Web Crawler

URL frontier, politeness, deduplication, content extraction, crawl traps, index updates.

System Advanced
8 min read
crawling frontier dedup politeness
Companies this resembles: Googlebot · Bingbot · Common Crawl · Internet Archive

Step 1 — Clarify Requirements#

Functional

  • Given a set of seed URLs, discover and download web pages reachable from them.
  • Respect robots.txt, host-level politeness (don’t hammer one host), and crawl-delay directives.
  • Extract content (text, links, structured data) from HTML.
  • Deduplicate URLs and detect near-duplicate content.
  • Re-crawl pages periodically; prioritize freshness based on per-page change frequency.
  • Out of scope: the search ranking that follows.

Non-functional

  • 99.9% availability (crawler downtime is recoverable; bounded backlog).
  • Throughput target: download ~1 B pages per day. (Production at Google or Bing is higher; 1 B/day fits the design we want to teach.)
  • Storage: petabytes of crawled HTML plus extracted content.
  • Politeness is non-negotiable — getting banned by a host kills future coverage.

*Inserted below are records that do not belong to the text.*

Machine-learning estimates, not calculations

When Nb on Ga's site next to interstitial C in α-GaN is calculated with ML-estimated HSE06, the binding energy with pair and constituents neutral is 1.62 eV. When N interstitial, q = +1 in CdTe (zinc-blende) is calculated with ML-estimated r2SCAN, the energy barrier for diffusion (excluding formation) is 0.86 eV. When interstitially diffusing N, q = +1 in 4H-SiC is calculated with ML-predicted HSE06, the hopping barrier for long-range diffusion is 2.65 eV. We ran ML-estimated HSE06 on a H_i interstitial beside interstitial Cu in α-quartz SiO2 and found that its equilibrium binding energy at the valence band's top is -1.79 eV. We ran estimated HSE06 on the nearest-neighbour pair of a single Ge atom replacing Zn and S on the O sublattice in wurtzite ZnO and found that its energy released by the reaction Ge_Zn(+1) + S_O(0) → Ge_Zn–S_O(+1) is 0.02 eV. When one C atom in an interstitial position immediately neighbouring Sn substituting for Al in wurtzite AlN [P63mc] is calculated with ML-estimated HSE06, the energy lowering upon pairing, Sn_Al(+1) + C_i(-2) → Sn_Al–C_i(-1) is 1.83 eV. When O migration by the vacancy mechanism in C [Fd-3m] (diamond-cubic, on C's site, paired with a vacancy of C, charge 0) is calculated with ML-predicted r2SCAN, the migration energy is 6.34 eV. When C hopping via vacancies in GeO2 [P42/mnm] (rutile, on O's site, paired with a vacancy of O, charge 0) is calculated with ML-r2SCAN, the energy barrier for diffusion (excluding formation) is 2.84 eV. We ran ML-HSE06 on As in place of one O atom next to Cd in place of one In atom in bixbyite In2O3 and found that its binding energy (positive if they attract) (As_O(0) + Cd_In(-1) → As_O–Cd_In(-1)) is 0.49 eV. When S at a Ge site paired with a Mn interstitial in alpha-Ge is calculated with ML-estimated HSE06, the reaction energy gain for S_Ge(0) + Mn_i(+1) → S_Ge–Mn_i(+1) is 1.44 eV. When a Ta_In substitution beside Nb in place of one In atom in zinc-blende InP [F-43m] is calculated with ML-estimated HSE06, the binding energy evaluated at the valence band's top is -1.13 eV. We ran ML-estimated HSE06 on N on B's site next to Se on N's site in h-BN [P63/mmc] (remark: shallow levels aren't counted) and found that its (+1/0) level measured from the valence band maximum is 2.96 eV. When a complex of an As_Si substitution and a manganese interstitial in silicon is calculated with ML-estimated HSE06, the fixed-charge binding energy (q = +1) is 0.08 eV. We ran estimated HSE06 on Zr on the Ga site beside substitutional C on the As sublattice in zinc-blende GaAs [F-43m] and found that its pair binding energy (C_As(-1) + Zr_Ga(+1) → C_As–Zr_Ga(0)) is 0.49 eV. When Se on O's site next to interstitial H in monoclinic HfO2 is calculated with ML-HSE06, the binding energy for E_F pinned at the host's own trapped hole's level is -1.6 eV. When one Na atom in place of a host In atom adjacent to a single As atom replacing Zn in InGaZnO4 [P2/m] (an ordered alloy) is calculated with estimated HSE06, the binding energy of the complex formed via As_Zn(+3) + Na_In(-1) → As_Zn–Na_In(+2) is 1.25 eV. We ran surrogate r2SCAN on the +1 state of interstitially diffusing I in Ga2O3 [C2/m] (β-phase) and found that its migration barrier is 0.35 eV. When the nearest-neighbour pair of a single N vacancy and the Ga-on-Si substitution in orthorhombic Si2N2O is calculated with ML-HSE06, the binding energy with the Fermi level at the valence band's top is 2.19 eV. When the first-neighbour pair formed by the Hf-on-Zr substitution and a single S atom replacing O in monoclinic ZrO2 is calculated with estimated HSE06, the binding energy associated with Hf_Zr(0) + S_O(-1) → Hf_Zr–S_O(-1) is 0.06 eV. We ran surrogate HSE06 on a single Ca atom replacing Hf immediately neighbouring the La-on-Hf substitution in HfZrO4 [Pc] (an ordered alloy) (remark: shallow levels aren't counted) and found that its +2/+1 ionization level above the VBM is 0.33 eV. When Mo on the W sublattice directly beside a single Al atom replacing W in bulk 2H-WS2 is calculated with estimated HSE06, the binding energy (positive if they attract) (Fermi level at the conduction band's bottom) is -0.24 eV. When an extra, interstitial fluorine atom beside carbon substituting for aluminum in sapphire (Al2O3) is calculated with estimated HSE06, the binding energy (positive if they attract) (C_Al(-3) + F_i(-1) → C_Al–F_i(-4)) is -0.28 eV. We ran ML-HSE06 on Lu on W's site next to interstitial Be in bulk 2H-WSe2 and found that its energy gain upon Lu_W(-2) + Be_i(+2) → Lu_W–Be_i(0) is 1.94 eV. When Fe interstitial, q = +1 in MgO [Fm-3m] (rock-salt) is calculated with ML-estimated r2SCAN, the migration barrier is 0.27 eV.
Machine-learning estimates, not calculations

surrogate DFT-HSE06 predicts that Al on Ti's site next to Cd on Sr's site in tetragonal SrTiO3 [I4/mcm] has a pair binding energy for Al_{Ti} (q = -1) + Cd_{Sr} (q = 0) ⇌ (Al_{Ti}-Cd_{Sr}) (q = -1) (> 0 is attractive) of -0.03 eV. surrogate DFT-HSE06 gives a Sn–Ti defect pair (SnGa–TiGa) in monoclinic InGaZnO4 [P2/m] (an ordered alloy) a pair binding energy for Sn_{Ga} (q = +1) + Ti_{Ga} (q = +1) ⇌ (Sn_{Ga}-Ti_{Ga}) (q = +2) (> 0 is attractive) of -0.29 eV. estimated DFT-r2SCAN gives diffusion of interstitial In in ZnSe (+1 charge state) a migration barrier of 0.94 eV. ML-estimated DFT-r2SCAN predicts that Ta migration by the interstitial mechanism in Sc2O3 [Ia-3] (bixbyite, charge +2) has a migration barrier of 2.31 eV. ML-predicted DFT-HSE06 predicts that a C–H defect pair (CSi–HSi) in zincblende SiGe (an ordered alloy) has a pair binding energy for neutral pair from neutral constituents (> 0 is attractive) of 0.06 eV. ML-predicted DFT-HSE06 gives a vacancy–Mn defect pair (V_{N}–Mn_{i}) in GaN (remark: shallow levels aren't counted) a charge-state transition level (+1/0) referenced to the VBM of 2.48 eV. ML-DFT-HSE06 gives a Cu–Zn defect pair (CuC–ZnC) in 4H-SiC (remark: shallow levels aren't counted) a charge-state transition level (-3/-4) referenced to the VBM of 3.09 eV. ML-estimated DFT-HSE06 gives C on Zr's site next to Y on Zr's site in monoclinic ZrO2 [P21/c] a pair binding energy for Fermi level in the middle of the gap (> 0 is attractive) of 0.55 eV. surrogate DFT-HSE06 predicts that Ga on O's site next to interstitial F in HfZrO4 [Pc] (an ordered alloy) (remark: shallow levels aren't counted) has a charge-state transition level (-3/-4) referenced to the VBM of 4.88 eV. surrogate DFT-HSE06 gives a Hf–S defect pair (HfIn–SO) in c-In2O3 (remark: shallow levels aren't counted) a charge-state transition level (+7/+5) referenced to the VBM of 0.52 eV. ML-estimated DFT-HSE06 gives a Na–Zr defect pair (NaZn–ZrZn) in ZnO a pair binding energy for neutral pair from neutral constituents (> 0 is attractive) of 3.59 eV. ML-estimated DFT-HSE06 predicts that a B–F defect pair (B_{Ge}–F_{i}) in Ge has a pair binding energy for Fermi level at the conduction band minimum (> 0 is attractive) of -0.2 eV. surrogate DFT-HSE06 predicts that a Mg–Cu defect pair (Mg_{Sn}–Cu_{i}) in rutile SnO2 has a pair binding energy for Fermi level at the valence band maximum (> 0 is attractive) of 1.07 eV. surrogate DFT-HSE06 predicts that a Ca–K defect pair (CaHf–KHf) in monoclinic HfO2 (remark: shallow levels aren't counted) has a charge-state transition level (-3/-5) under the CBM of 3.07 eV. ML-estimated DFT-HSE06 predicts that Ge on Be's site next to interstitial Cu in wurtzite BeO [P63mc] has a pair binding energy for neutral pair from neutral constituents (> 0 is attractive) of 1.63 eV. ML-DFT-HSE06 gives a P–Te defect pair (PC–TeC) in cubic C [Fd-3m] (remark: shallow levels aren't counted) a charge-state transition level (+2/+1) referenced to the VBM of 1.73 eV. ML-predicted DFT-r2SCAN gives migration of the La_{B}–V_{B} pair in zincblende BAs (+3 charge state) a migration barrier of 3.96 eV. ML-DFT-HSE06 gives Te on P's site next to Ti on Ga's site in zinc-blende GaP [F-43m] a pair binding energy for Fermi level at the conduction band minimum (> 0 is attractive) of 0.83 eV. ML-estimated DFT-r2SCAN predicts that migration of the Nb_{Zn}–V_{Zn} pair in ZnTe (+1 charge state) has a migration barrier of 1.61 eV. ML-DFT-HSE06 gives N on O's site next to interstitial Li in α-Al2O3 [R-3c] (remark: shallow levels aren't counted) a charge-state transition level (0/-2) under the CBM of 0.05 eV. surrogate DFT-r2SCAN predicts that migration of the Ge_{Ca}–V_{Ca} pair in fluorite-type CaF2 (-2 charge state) has a migration barrier of 1.75 eV. estimated DFT-HSE06 gives a Nb–Sn defect pair (NbGa–SnGa) in β-Ga2O3 [C2/m] (remark: shallow levels aren't counted) a charge-state transition level (+3/+2) referenced to the VBM of 2.46 eV. estimated DFT-HSE06 predicts that an Ag–Al defect pair (AgLa–AlLa) in A-La2O3 (remark: shallow levels aren't counted) has a charge-state transition level (-2/-3) referenced to the VBM of 5.08 eV. ML-predicted DFT-HSE06 gives a Cl–Mo defect pair (ClAs–MoAl) in AlAs (remark: shallow levels aren't counted) a charge-state transition level (0/-1) referenced to the VBM of 1.85 eV.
Calculated results with some random noise added

Compound  Symmetry  System  Method  Remark  Result
corundum (Al2O3)  -  nearest-neighbor pair of lanthanum on the aluminum site and carbon at an aluminum site  approximate HSE06  -  ε(-1/-2) above the valence band maximum 5.75 eV
wurtzite GaN  -  Al_Ga-Cd_Ga complex  approximate HSE06  -  distance of the 0/-1 level below the conduction band 2.23 eV
wurtzite AlN  P63mc  one Zn atom in place of a host Al atom paired with Ge substituting for Al at nearest-neighbour distance  approximate HSE06  -  binding energy for Ge_Al(-1) + Zn_Al(-1) → Ge_Al–Zn_Al(-2) -0.59 eV
ZB GaAs  -  single Zn atom replacing Ga and H at an interstitial site side by side  approximate HSE06  -  binding energy (positive if they attract) (Fermi level at the conduction band's bottom) -0.04 eV
rhombohedral LaAlO3  -  interstitial H atom as a nearest neighbour of the Al monovacancy  approximate HSE06  -  binding energy of the pair in charge state -2 1.7 eV
α-quartz SiO2  -  boron at a silicon site next to carbon substituting for oxygen  approximate HSE06  -  transition level above valence band (0/-1) 5.68 eV
C  Fd-3m  Al on C's site next to S on C's site  approximate HSE06  -  energy released by the reaction Al_C(-1) + S_C(+2) → Al_C–S_C(+1) 2.7 eV
diamond cubic Si  -  B on Si's site next to S on Si's site  approximate HSE06  -  binding energy with pair and constituents neutral 1.4 eV
InGaAs2  P-4m2  interstitial Pt diffusion, ordered zinc-blende, charge +1, unpaired electrons: 1  approximate HSE06  The search reached its limit of time before it had tried every likely hop, so a lower path is likelier than usual  activation energy for migration (at least along [1 -1 0]) 0.65 eV
bixbyite In2O3  Ia-3  Si on In's site next to interstitial O  approximate HSE06  -  binding energy (positive if they attract) (between neutral defects) 1.23 eV
2H-MoS2  P63/mmc  vacant Mo site beside Re in place of one Mo atom  approximate HSE06  the donor level of Re_Mo is probably too deep  complex binding energy for total charge -2 0.96 eV
monoclinic HfO2  P21/c  C_O-Si_Hf complex  approximate HSE06  -  transition level above valence band (+2/-2) 3.11 eV
zircon-type HfSiO4  -  F in place of one O atom  approximate HSE06  the host may rearrange around F_O(-1)  +1/-1 charge-state transition energy above the VBM 5.73 eV
4H-SiC  P63mc  Sc_Si-Si_C complex  approximate HSE06  -  thermodynamic charge transition level (+3/+1) from the valence band 1.04 eV
2H-WSe2  P63/mmc  Cl substituting for Se next to an extra H atom between lattice sites  approximate HSE06  -  binding energy of the complex formed via Cl_Se(0) + H_i(0) → Cl_Se–H_i(0) 0.62 eV
MgO  Fm-3m  Li on Mg's site next to Sc on Mg's site  approximate HSE06  -  pair binding energy at total charge 0 0.37 eV
zinc-blende SiGe  -  nearest-neighbor pair of a Ga_Si substitution and substitutional Ga on the Si sublattice, an ordered alloy  approximate HSE06  -  binding energy (attraction positive) for Ga_Si(-1) + Ga_Si(-1) + 2 h⁺ → Ga_Si–Ga_Si(0) 0.05 eV
La2O3  -  N on interstitial sites [-3], hexagonal  approximate r2SCAN  -  diffusion barrier (within the (0 0 1) plane) 1.45 eV
orthorhombic Si2N2O  -  substitutional B on the Si site as a nearest neighbour of the O monovacancy  approximate HSE06  -  binding energy (positive if they attract) (B_Si(-1) + v_O(0) → B_Si–v_O(-1)) 0.14 eV
TaC  Fm-3m  W migration by the vacancy mechanism, rock-salt, on Ta's site, paired with a vacancy of Ta  approximate r2SCAN  -  migration enthalpy (in all three dimensions) 5.21 eV
Hf0.5Zr0.5O2 in hafnia's polar orthorhombic form, with Hf and Zr in alternate (001) planes  -  nearest-neighbor pair of the O vacancy and a Ga atom occupying a Hf site  approximate HSE06  -  binding energy for E_F pinned at mid-gap 1.15 eV
zinc-blende AlAs  -  H atom at an interstitial site  approximate HSE06  -  E(+1/-1) − E_VBM 0.79 eV
wurtzite BeO  -  Ca interstitial, q = +2  approximate r2SCAN  r2SCAN's barrier changed by +0.30 eV from the smaller supercell to the larger, so it may not be converged in the cell's size  hopping barrier for long-range diffusion (within the (0 0 1) plane) 1.83 eV
Si3N4  P63/m  interstitially diffusing Br in the -1 charge state, β-phase  approximate r2SCAN  -  diffusion barrier (along [0 0 1]) 0.41 eV
zinc-blende CdTe  -  H at an interstitial site directly beside Ag on the Cd sublattice  approximate HSE06  -  binding energy (positive if they attract) (Ag_Cd(-1) + H_i(+1) → Ag_Cd–H_i(0)) 0.38 eV
diamond-cubic Ge  Fd-3m  single As atom replacing Ge and substitutional C on the Ge site on neighbouring sites  approximate HSE06  -  defect-pair binding energy for As_Ge(+1) + C_Ge(0) + 2 e⁻ → As_Ge–C_Ge(-1) 0.21 eV
Ta  Im-3m  diffusing O interstitials, bcc  approximate r2SCAN  -  hopping barrier for long-range diffusion (in all three dimensions) 1.17 eV
crystalline InGaZnO4, with Ga and Zn ordered in rows  -  Zn on Ga's site next to a vacancy of Ga  approximate HSE06  the host may rearrange around Zn_Ga–v_Ga(-1); the host may rearrange around v_Ga(0); v_Ga can rearrange into a lower defect  binding energy of the -1 complex 0.32 eV
orthorhombic YF3  -  Fe_int(0), unpaired electrons: 2  approximate r2SCAN  The lowest form's or the saddle's largest moves, in the smaller cell and then in HSE06, add up to over 0.8 Å, so HSE06's value is less sure  migration barrier (along [0 1 0]) 0.09 eV
rutile GeO2  P42/mnm  nearest-neighbor pair of an extra, interstitial H atom and Ga at a Ge site  approximate HSE06  -  Fermi-level-dependent binding energy at the conduction band's bottom 0.8 eV
cubic Y2O3  -  Ca_Y-F_O pair  approximate HSE06  a level of Ca_Y–F_O(-1) may be missing  ε(-1/-2) above the valence band maximum 5.83 eV
anatase TiO2  I41/amd  N_O-V_O complex  approximate HSE06  N_O–v_O(+7) may not be converged; a level of N_O–v_O may be missing  binding energy of the complex formed via N_O(+5) + v_O(+2) → N_O–v_O(+7) -0.24 eV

Step 2 — Capacity Estimation#

  • Pages crawled per day: 1 B → ~12 K pages/sec average, 30 K/sec peak.
  • Per-page size: HTML averages 200 KB compressed; plus images / assets we ignore. Net storage: 1 B × 200 KB = 200 TB/day raw HTML.
  • Indexed content (text-only after stripping): ~30 KB/page → 30 TB/day.
  • URL frontier size: distinct URLs known to exist ~1 T (1 trillion). Stored as a sharded queue / KV.
  • DNS lookups: ~10 K/sec, mostly absorbed by a local DNS cache hitting upstream resolvers.
  • Hosts crawled concurrently: with 1 RPS per host politeness, 30 K pages/sec means 30 K distinct active hosts per second. Total hosts ever crawled: 100 M+; active at any moment: a few million.

The two design pressures: don’t lose URLs from the frontier (durability) and don’t hammer any single host (politeness).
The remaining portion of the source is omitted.